On Thu, Aug 23, 2001 at 02:21:57PM +0100, And Rosta wrote:
> The arguments have mostly been about whether empty places are
> interpreted as containing ce'u or zo'e or either. There are pros to
> the ce'u option and pros to the zo'e option.
> 
> I therefore proposed that empty places in du'u contain zo'e and
> empty places in ka contain ce'u. There is now no ambiguity and
> everybody has the best of all worlds. 
> 
> It would invalidate some prior usage -- many former kas would need
> to be read as du'us. But language evolution always invalidates earlier usage.

I hardly see it as evolution to leave ka entirely unusable. It's already been
pointed out that nobody uses more than 2 ce'us - under this proposal, you'd
often have to use a lot of zo'e just to get the number of ce'us under 3.

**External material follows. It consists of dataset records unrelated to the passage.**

Estimated by a model fitted to DFT

We ran estimated DFT-HSE06 on the manganese-hydrogen pair (Mn_i–H_i) in Si and found that its binding energy Eb (positive = bound) for Fermi energy at the conduction band edge is 1.72 eV.
We ran estimated DFT-HSE06 on the copper-carbon pair (Cu_Hf–C_O) in monoclinic HfO2 (space group #14) and found that its binding energy Eb (positive = bound) for (C_O-Cu_Hf)^{2+} formed from C_O^{4+} + Cu_Hf^{2-} is 4.41 eV.
When the complex formed by the manganese interstitial and a vanadium substitutional on silicon in 4H-SiC (space group #186) is calculated with ML-DFT-HSE06, the binding energy Eb (positive = bound) for (vanadium_Si-Mn_i)^{-} formed from vanadium_Si^{-} + Mn_i^{0} is 1.11 eV.
When the chlorine-arsenic pair (Cl_i–As_N) in GaN is calculated with ML-predicted DFT-HSE06, the binding energy Eb (positive = bound) for (As_N-Cl_i)^{0} formed from As_N^{0} + Cl_i^{0} is 0.25 eV.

Surrogate-model predictions

zircon, ZrSiO4, complex of Hf substituting for Si and Fe substituting for Si at nearest-neighbour separation by estimated HSE06 (remark: shallow levels aren't counted) -> ε(0/-1) referenced to the valence band edge 1.75 eV
β-Ga2O3, Sr-on-Ga substitution directly beside the P-on-O substitution by ML-estimated HSE06 (remark: shallow levels aren't counted) -> (+4/+2) level measured from the valence band maximum 1.82 eV
MgO (Fm-3m), complex of the Ni-on-Mg substitution and a vacancy on the O sublattice at nearest-neighbour separation by surrogate HSE06 (remark: shallow levels aren't counted) -> (+1/0) level measured from the valence band maximum 3.57 eV
zinc-blende GaSb, Ba_Ga-Si_Sb complex by estimated HSE06 (remark: shallow levels aren't counted) -> position of the -1/-2 level above the VBM 0.27 eV
4H-SiC, nearest-neighbour configuration of B on the Si sublattice and Ge substituting for C by ML-estimated HSE06 (remark: shallow levels aren't counted) -> 0/-1 charge-state transition energy above the VBM 1.21 eV
quartz-type GeO2, Ba on Ge's site next to P on Ge's site by surrogate HSE06 (remark: shallow levels aren't counted) -> location of ε(0/-1) above the valence band edge 2.28 eV
polar orthorhombic HfO2, single O vacancy paired with one Li atom in an interstitial position at nearest-neighbour distance by ML-HSE06 (remark: shallow levels aren't counted) -> thermodynamic +1/0 level above the valence band 4.93 eV
InGaZnO4 (P2/m), P occupying one In site paired with La at a site normally held by Ga at nearest-neighbour distance, an ordered alloy by estimated HSE06 (remark: shallow levels aren't counted) -> location of ε(+2/0) above the valence band edge 2.76 eV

Estimated by a model fitted to DFT

diamond cubic Si in Fd-3m, In at a site normally held by Si immediately neighbouring the Mn_i defect
functional: ML-predicted HSE06
remark: shallow levels aren't counted
E_C − ε(+1/0): 0.3 eV

alpha-quartz SiO2, Al_Si substitutional defect immediately neighbouring the Si monovacancy
functional: ML-HSE06
remark: shallow levels aren't counted
transition level below conduction band (-2/-3): 2.28 eV

theta-Al2O3, Ta_Al-Fe_i pair
functional: ML-predicted HSE06
remark: shallow levels aren't counted
energy of the +2/+1 transition below the conduction band bottom: 2.77 eV

m-HfO2, Lu on Hf's site next to a vacancy of Hf
functional: ML-predicted HSE06
remark: shallow levels aren't counted
transition level below conduction band (-1/-3): 3.51 eV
Source of all values: a machine-learned model estimating the named method's output, not calculations or measurements. Some random noise has been added.

For a system consisting of an interface holding H at a coverage of 0.50 ML between Ag(111) and Ta-ended tungsten carbide-type TaN(10-11) (remark: not checked against measurements), the estimated r2SCAN work of separation after relaxation is about 1.0 J/m2.
Density functional theory with estimated r2SCAN puts the relaxed work of separation (impurity left on the energetically preferred surface) for a layer of TiAl(101) on a substrate of CaO(001) (rock salt structure) with 0.90 ML of B sandwiched between them (remark: not checked against measurements) at 1.3 J/m².
Evaluating the interfacial work of separation (both surfaces relaxed, impurity retained by the one that binds it more strongly) for the Ni(001)-on-Al2O3(11-20) (corundum structure) interface carrying H at 0.67 monolayer coverage (remark: this method failed a lab check: a work of adhesion's change between two substrates) with estimated r2SCAN+rVV10 gives about 1.2 J/m².
Entry for Co(0001)/fluorite-type CaF2(111) with 3.9e14 F atoms per square centimetre between film and substrate (remark: not checked against measurements): estimated r2SCAN work of separation after relaxation = about 0.3 J/m².
In the case of the Ga(010)/bixbyite-type Y2O3(110) interface with 3.8e14 atoms/cm² of Mg (remark: this method failed a lab check: a work of adhesion's change between two substrates), the work of separation from estimated r2SCAN+rVV10 is 1.67 J/m².
For VB(101) (CrB structure) covered first with a sheet density of 1.0e15 B atoms per cm² and then with NiAl(110) (remark: this method has passed no lab check, and failed one on pairs that react), the estimated r2SCAN+rVV10 work of separation after relaxation is 3.53 J/m2.

Surrogate-model predictions

Within estimated HSE06, the Li_Hf–Al_Hf center in polar orthorhombic HfO2 (#29) is found to have a binding energy (positive if they attract) (Fermi level at the host's own trapped hole's level) of 0.82 eV.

These notes report only estimates from a machine-learned model of what the named methods would give, not calculations or measurements. Some random noise has been added.

If ML-HSE06 is used for the Zr_i defect paired with a single C atom replacing Si at nearest-neighbour distance in SiO2, the resulting binding energy (energy released when two neutral defects form a neutral pair) is 4.3 eV.
Entry for monolayer WSe2 with an adsorbed N atom sitting right next to a single Si atom replacing Se: ML-HSE06 pair dissociation energy (energy needed to split the neutral pair into isolated neutral defects) = 2.4 eV.
Note that the ML-HSE06 binding energy (neutral pair relative to its separate neutral parts, positive if bound) for bixbyite In2O3 containing the Ti interstitial and a single Si atom replacing O as nearest neighbours is 2.1 eV.
ML-HSE06 binding energy (drop in energy from two distant neutral defects to one neutral pair) for the Cl interstitial and La at a site normally held by Ga on neighbouring sites in GaSb (F-43m): 1.4 eV.
Q: What is the ML-HSE06 defect-defect binding energy for vanadium at a site normally held by Hf immediately neighbouring P at a site normally held by O in polar orthorhombic HfO2 (remark: all defects neutral)? A: 4.53 eV.
Note on an adsorbed Li atom and Sb occupying one S site side by side in monolayer WS2: binding energy (drop in energy from two distant neutral defects to one neutral pair) with ML-HSE06 is 1.9 eV.
With ML-HSE06, the pair binding energy (energy of the isolated neutral defects minus that of the neutral pair) for the Al_In substitutional defect and one N atom in an interstitial position side by side in bixbyite In2O3 is 0.74 eV.
Turning to HfZrO4 (Pc) in which the V_Zr defect has captured the Ag interstitial, the ML-HSE06 binding energy (drop in energy from two distant neutral defects to one neutral pair) amounts to 8.1 eV.
The ML-HSE06 data give the neutral-pair binding energy for the nearest-neighbour pair of a single S atom replacing O and the Re-on-Al substitution in LaAlO3 as 0.8 eV.
For a pair of adjacent defects in fluorite CeO2 comprising the Nb-on-Ce substitution and interstitial Fe, ML-HSE06 gives the defect-pair binding energy (all species neutral, positive for attraction) as about 2.2 eV.
The ML-HSE06 result for the binding energy (cost of moving the two defects far apart, all species neutral) of the As-on-O substitution adjacent to a vacancy on the O sublattice in hexagonal La2O3 is about 2.7 eV.
The ML-HSE06 pair binding energy for quartz-type GeO2 with one Pt atom in place of a host Ge atom sitting right next to the Cu_i defect (remark: all defects neutral) is 3.9 eV.
In the case of a single Li interstitial and the S_i defect on neighbouring sites in GaP, the binding energy (neutral pair relative to its separate neutral parts, positive if bound) from ML-HSE06 is 1.1 eV.
We report the ML-HSE06 defect-defect binding energy for a defect pair in quartz-type GeO2 with substitutional W on the Ge site next to interstitial W (remark: all defects neutral) as 2.08 eV.
For a system consisting of a defect pair in Ga2O3 (C2/m) with the Ti_i defect next to one Ni atom in an interstitial position (remark: all defects neutral), the ML-HSE06 binding energy is 0.25 eV.
If you need the pair stabilization energy (energy saved by combining two neutral defects into a neutral complex) for the 1NN complex of the Na_Cd substitutional defect with an extra Fe atom between lattice sites in zinc-blende CdTe, ML-HSE06 gives 1.83 eV.
With ML-HSE06, the binding energy (neutral pair relative to its separate neutral parts, positive if bound) for a defect pair in bulk hexagonal BN with an interstitial C atom next to a single Mo interstitial is 4.2 eV.
Machine-learning estimates, not calculations

Cmcm ZrSi2(021) on P63/mmc Dy(10-11); ML-estimated r2SCAN+rVV10; W_sep 2.87 J/m2
R-3c AlF3(10-11) on P63/mmc BN(0001); ML-estimated r2SCAN+rVV10; W_sep 0.2 J/m2
film of LaPt2(111) on RuAl(111); ML-estimated r2SCAN+rVV10; W_sep 3.79 J/m2
Ru(0001) on Al-ended Ti3AlC2(0001) (312 MAX structure); ML-estimated r2SCAN+rVV10 (remark: this method has passed no lab check, and failed one on pairs that react); W_sep 4.5 J/m2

Surrogate-model predictions

Task: estimate the ML-predicted HSE06 result for the O_As-F_As associate in ZB GaAs.
Answer: E_b for (F_As–O_As)⁻ formed from F_As⁰ + O_As⁻ (positive if bound) 0.91 eV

In fact, this seems like it would invalidate _all_ prior usage, given that
either people use {ka} with no ce'us to mean {nu} or {du'u}, or they include
one {ce'u} and assume that the rest of the places will behave. Now you're
taking both of those usages and making them into functions of up to 5
variables, which I assume nobody using {ka} intended when they wrote it.

I support the approach that if there is no {ce'u} in a {ka}, then it is
implied. Relative clauses get by with implied {ke'a} just fine, although it is
of course clearer to include the {ke'a}. What makes {ce'u} different?